NCLH: ‘Right-Size’ Cost Base

Norwegian Joy in Sydney

Norwegian Cruise Line Holdings is working hard to right-size costs, undertaking a broad and ongoing margin enhancement initiative.

That means looking to improve operating efficiencies, reduce costs, and maximize revenue generation opportunities while continuing to provide value to its guests, the company said.

While the company announced layoffs last year and also cut some onboard services, it said that in press release that operating efficiency and cost reduction efforts are expected to result in a decrease of nearly 15 percent in adjusted net cruise costs excluding fuel per capacity day for full year 2023 as compared to the second half of 2022.

“This includes a broad and ongoing initiative we began in the fourth quarter to improve operating efficiencies and to right-size our cost base so that we can rebuild and enhance our margins,” said Frank Del Rio, president and CEO, speaking on the company’s year-end and fourth quarter earnings call on Tuesday.
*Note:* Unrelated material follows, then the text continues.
Learned estimates of DFT results for materials that may not exist:

Calculations on the interface between Pd(111) and SrO(001) (rock salt type) with ML-r²SCAN+rVV10 with HSE06 band edges yield an electron barrier of 2.8 eV. Calculations on the interface between Cu(111) and ZrO2(210) (polar orthorhombic hafnia structure) with ML-r²SCAN+rVV10 with HSE06 band edges yield an electron barrier of 2.1 eV. Calculations on K(110) on LiGaO2(100) (β-NaFeO2 structure) with ML-r²SCAN+rVV10 with HSE06 band edges yield an electron barrier of 0.8 eV. With ML-r²SCAN+rVV10 with HSE06 band edges, we obtain for Sc(0001) on ZnO(10−10) (wurtzite structure) an electron barrier of -0.3 eV. With ML-r²SCAN+rVV10 with HSE06 band edges, we obtain for the interface between Zr(0001) and LaScO3(010) (orthorhombic perovskite type) an electron barrier of 1.8 eV. Calculations on the interface between Cu3Au(111) and ScPO4(100) (zircon type) with ML-r²SCAN+rVV10 with HSE06 band edges yield an electron barrier of 2.2 eV. With ML-r²SCAN+rVV10 with HSE06 band edges, we obtain for the interface between Au(001) and ZnGa2O4(001) (spinel type) an electron barrier of 1.5 eV. Calculations on the interface between In(101) and Ti-ended PbTiO3(100) (tetragonal perovskite type) with ML-r²SCAN+rVV10 with HSE06 band edges yield an electron barrier of 0.6 eV. With ML-r²SCAN+rVV10 with HSE06 band edges, we obtain for the interface between Ba(110) and Sc2O3(110) (bixbyite type) an electron barrier of 1.0 eV. With ML-r²SCAN+rVV10 with HSE06 band edges, we obtain for the interface between Na(110) and Nb2O5(110) (B-type pentoxide type) an electron barrier of 0.3 eV. With ML-r²SCAN+rVV10 with HSE06 band edges, we obtain for the interface between Zr(0001) and CaSnO3(001) (orthorhombic perovskite type) an electron barrier of 0.1 eV. With ML-r²SCAN+rVV10 with HSE06 band edges, we obtain for the interface between CuZn(110) and CaSnO3(001) (orthorhombic perovskite type) an electron barrier of 0.7 eV. With ML-r²SCAN+rVV10 with HSE06 band edges, we obtain for the interface between Rh(111) and Sr-ended SrHfO3(101) (orthorhombic perovskite type) an electron barrier of 2.9 eV. With ML-r²SCAN+rVV10 with HSE06 band edges, we obtain for the interface between Cr(110) and LaOCl(001) (matlockite type) an electron barrier of 1.4 eV. With ML-r²SCAN+rVV10 with HSE06 band edges, we obtain for the interface between Os(0001) and AlN(10−10) (wurtzite type) an electron barrier of 3.3 eV. Calculations on La(111) on Ga2O3(100) (β-gallia structure) with ML-r²SCAN+rVV10 with HSE06 band edges yield an electron barrier of 0.0 eV. With ML-r²SCAN+rVV10 with HSE06 band edges, we obtain for the interface between NiAl(110) and Sr-ended SrSnO3(010) (orthorhombic perovskite type) an electron barrier of 0.0 eV. With ML-r²SCAN+rVV10 with HSE06 band edges, we obtain for the interface between Pd(111) and CdF2(111) (fluorite type) an electron barrier of 1.1 eV. Calculations on the interface between Ni(111) and Nb2O5(111) (B-type pentoxide type) with ML-r²SCAN+rVV10 with HSE06 band edges yield an electron barrier of 0.6 eV. Calculations on the interface between Ba(110) and LiTaO3(11−20) (lithium niobate type) with ML-r²SCAN+rVV10 with HSE06 band edges yield an electron barrier of 0.5 eV. With ML-r²SCAN+rVV10 with HSE06 band edges, we obtain for the interface between CoAl(110) and YVO4(100) (zircon type) an electron barrier of 0.4 eV. Calculations on Ni(001) on CaF2(111) (fluorite structure) with ML-r²SCAN+rVV10 with HSE06 band edges yield an electron barrier of 3.7 eV. With ML-r²SCAN+rVV10 with HSE06 band edges, we obtain for the interface between Pt(001) and TiO2(001) (brookite structure) an electron barrier of 1.1 eV. Calculations on the interface between Bi(0001) and Hf-ended SrHfO3(010) (orthorhombic perovskite type) with ML-r²SCAN+rVV10 with HSE06 band edges yield an electron barrier of 3.1 eV.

Del Rio said the company was “exploring further opportunities, first and foremost, to reduce our cost profile and to maximize revenue generation. You’ve likely seen some of the actions we’ve already taken to improve our cost structure, including normalization of marketing spend, corporate overhead reductions, itinerary optimization, supply chain initiatives and thoughtful rationalization of product delivery.”